Introduction

You can find the features discussed in this section under [Tools Kit] -> [Knowledge Base] in the sidebar

Adding Knowledge Base

Click [Add New Knowledge Base], and you can configure a new knowledge base in the pop-up dialog
Enter the [Knowledge Base Name] and [Knowledge Base Description]. Note! The [Knowledge Base Description] affects which knowledge base the large model calls, so describe your knowledge base as accurately as possible
For first-time use, you can add new providers in the [Model Service Interface]. After adding providers, please return to this page and select [Embedding Model] to continue. Embedding model names typically contain keywords such as "embedding", "ebd", "bge".
Click [Advanced Settings], where you can configure [Chunk Size], [Overlap Size], [Number of Returned Paragraphs], and [Search Weight]

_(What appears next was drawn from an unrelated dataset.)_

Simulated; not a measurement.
{"formula": "GdBi3O4Br4", "space_group": "P4mm", "property": "relaxed structure and formation energy", "method": {"name": "r²SCAN+rVV10", "program": "dft", "known_error": "On layered crystals in our tests, it missed measured formation enthalpies by 0.08 eV per atom and volumes by 1.9% on average. Its competing phases and elements may have used any of our builds. Put on one zero, their energies agreed within 0.13 meV per atom in nine of ten, but about one magnetic run in fifty ended in another state."}, "notes": ["A learned potential took the relaxation's first steps, and DFT finished it. No distortion of lower symmetry was looked for, except any that an order of spins or orbitals brings, so the crystal may be unstable against one.", "The values with spin–orbit coupling rest on a further run, with no atom moved and the spins started along c. All the others leave it out. In our tests on four compounds of Pb, formation energies lay 0.12 eV per atom below measured enthalpies on average without the coupling, and 0.03 below with it.", "The hull is built from a list of measured and predicted phases of these elements, in the same method. Most of those were relaxed by a learned potential and then loosely by DFT, which in a few left the potential's cell as it was.", "Without spin–orbit coupling, which lowers free atoms of Tl, Pb, Bi and Po, the cohesive energy is too high.", "A label such as Bi1 counts that element's sites, in the structure's order.", "Our list of phases has no other structure of this formula, so none was compared.", "Its gap is called direct or indirect in the zone of the magnetic cell, which is twice as large as the crystal's primitive cell and folds its bands.", "Without spin–orbit coupling, a wide gap in r²SCAN+rVV10 of an oxide of Bi is typically within about 10% of the measured edge of absorption.", "With spin–orbit coupling a gap in r²SCAN+rVV10 is usually too narrow, so it needn't be nearer the real one than the gap without.", "r²SCAN+rVV10 can choose the wrong magnetic order, or give one to a crystal that really has none."], "caution": "Some of these results are doubtful; see the notes after them.", "values": {"formation_energy_eV_per_atom": -1.77, "energy_above_hull_meV_per_atom": 3, "cohesive_energy_eV_per_atom": 4.21, "band_gap_eV": 2.4, "gap_is_direct": false, "least_direct_gap_eV": 2.78, "density_g_per_cm3": 7.81, "volume_Å3_per_atom": 20.7, "magnetic_order": "antiferromagnetic", "kind_of_order_is_decided_in_this_method": true, "net_moment_μB_per_formula_unit": 0.0, "formation_energy_with_spin_orbit_eV_per_atom": -1.652, "band_gap_with_spin_orbit_eV": 2.01, "dimensions_of_bonding": 2, "is_polar": true, "nearest_neighbours_Å": {"Gd–O": 2.28, "Bi–O": 2.31, "Bi–Br": 3.16, "Gd–Br": 3.16}, "neighbours": {"Gd": "4 O at 2.28 Å and 4 Br at 3.16 Å [2 more Br at 4.00 to 4.07 Å]", "Bi1, Bi2 and Bi3": "4 O at 2.31 to 2.33 Å and 4 Br at 3.16 to 3.19 Å", "O1": "2 Gd at 2.28 Å and 2 Bi at 2.31 Å", "O2": "4 Bi (2 at 2.31 and 2 at 2.33 Å)", "Br1 and Br2": "4 Bi at 3.19 Å", "Br3": "4 Bi at 3.16 Å", "Br4": "4 Gd at 3.16 Å"}, "shortest_distances_of_other_pairs_Å": {"Gd–Bi": 3.66, "Bi–Bi": 3.73, "Gd–Gd": 3.91}, "lowest_mixture_of_other_formulas": [{"formula": "BiOBr", "space_group": "P4/nmm", "share_of_atoms": 0.75, "formation_energy_eV_per_atom": -1.293, "structure_is_from": "the Materials Project"}, {"formula": "GdOBr", "space_group": "P4/nmm", "share_of_atoms": 0.25, "formation_energy_eV_per_atom": -3.216, "structure_is_from": "the Materials Project"}], "energy_above_that_mixture_meV_per_atom": 3}, "structure": {"cell": {"a": 3.912, "c": 16.231}, "sites": [["Gd", "1a", 0, 0, 0], ["Bi", "1a", 0, 0, 0.4982], ["Bi", "1b", 0.5, 0.5, 0.1478], ["Bi", "1b", 0.5, 0.5, 0.6519], ["O", "2c", 0.5, 0, 0.0719], ["O", "2c", 0.5, 0, 0.5759], ["Br", "1a", 0, 0, 0.2463], ["Br", "1a", 0, 0, 0.7494], ["Br", "1b", 0.5, 0.5, 0.4044], ["Br", "1b", 0.5, 0.5, 0.9053]], "relaxed_in": "r²SCAN+rVV10", "before_relaxation": {"source": "a calculated one, made by putting other elements into a structure from the Materials Project or the Crystallography Open Database and relaxing it with the learned potential PET-OMat", "space_group": "P4mm", "cell": {"a": 3.934, "c": 18.826}, "sites": [["Gd", "1a", 0, 0, 0], ["Bi", "1a", 0, 0, 0.4882], ["Bi", "1b", 0.5, 0.5, 0.129], ["Bi", "1b", 0.5, 0.5, 0.6235], ["O", "2c", 0.5, 0, 0.0616], ["O", "2c", 0.5, 0, 0.5559], ["Br", "1a", 0, 0, 0.2159], ["Br", "1a", 0, 0, 0.7099], ["Br", "1b", 0.5, 0.5, 0.4019], ["Br", "1b", 0.5, 0.5, 0.9126]]}}, "notes_on_the_results": {"notes": ["The crystal's relaxation moved far from the starting structure.", "Through its 4 O and 4 Br, Gd shares faces with 4 Gd, edges with 4 Bi, and corners with 4 Gd. Through their 4 O and 4 Br, Bi1 and Bi3 each share faces with 4 Bi, edges with 4 Bi, and corners with 4 Bi. Through its 4 O and 4 Br, Bi2 shares faces with 4 Bi, edges with 4 Gd, and corners with 4 Bi.", "The strongest bonds, judged by their lengths, form layers, and the shortest contact between those is Br–Br at 3.75 Å.", "The formation energy is relative to ferromagnetic hcp Gd, rhombohedral Bi, O₂ molecules and solid Br₂."]}, "run_times": {"relaxation_and_ground_state": ["r²SCAN+rVV10 single point, 11 runs (spin-polarised): from 14 s (12 atoms, 98 k-points, light settings) to 36 s (24 atoms, 18 k-points, light settings) on 4 vCPUs, summing to 4.1 min.", "r²SCAN+rVV10 single point, 5 runs (spin-polarised, light settings): from 9 s (24 atoms, 32 k-points) to 20 s (24 atoms, 50 k-points) on 16 vCPUs (Intel Xeon), summing to 74 s.", "r²SCAN+rVV10 relaxation, 5 runs (spin-polarised): from 16 s (12 atoms, 32 k-points, 2 steps) to 29 s (12 atoms, 200 k-points, 2 steps) on 16 vCPUs (Intel Xeon), summing to 2.0 min.", "r²SCAN+rVV10 single point with band energies, 3 runs (24 atoms, spin-polarised): from 19 s (25 k-points, bands at 10 k-points) to 35 s (100 k-points, bands at 10 k-points) on 16 vCPUs (Intel Xeon), summing to 81 s.", "r²SCAN+rVV10+SOC single point with band energies, 2 runs (24 atoms, 25 k-points): 39 s (bands at 10 k-points) and 61 s (with a search for the band edges over many further k-points) on 16 vCPUs (Intel Xeon).", "Together these used 1.9 vCPU-hours."]}}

Chunk Size: Determines the size of knowledge base segments and how many tokens each result will contain when the large model queries the knowledge base
Overlap Size: Determines the maximum overlap length between two segments, preventing segments from breaking in the middle of paragraphs and affecting semantics
Number of Returned Paragraphs: Determines how many results are returned during queries
Search Weight: Determines the proportion of two query methods - when set to 0, only [Keyword Search] is used; when set to 1, only [Semantic Search] is used

Upload files, supporting most file formats except images; image-based PDFs cannot be parsed either

This sub-page is used to configure common rules for all knowledge bases
Knowledge Base Search Timing: You can choose before thinking, after thinking, or both

Before Thinking: Before the large model sees user input, it first queries all enabled knowledge bases, then reranks (if enabled), and finally returns all knowledge base results with the original question to the large model
After Thinking: The large model determines which knowledge base to call based on the knowledge base description, and may not query any knowledge base for irrelevant questions
Both: Includes both previous options

Enable Reranking Model: Determines whether to enable the reranking model. Currently only tested with jina and vllm's rerank model interfaces, but other providers' rerank model interfaces are likely compatible as they are probably similar to these two
Number of Returned Results: Determines how many results the reranking model will return. For example, if 10 knowledge bases are automatically queried before thinking, returning 50 results, which are then filtered to 5 results by the reranking model, this number is determined by the [Number of Returned Results] in [Knowledge Base Configuration]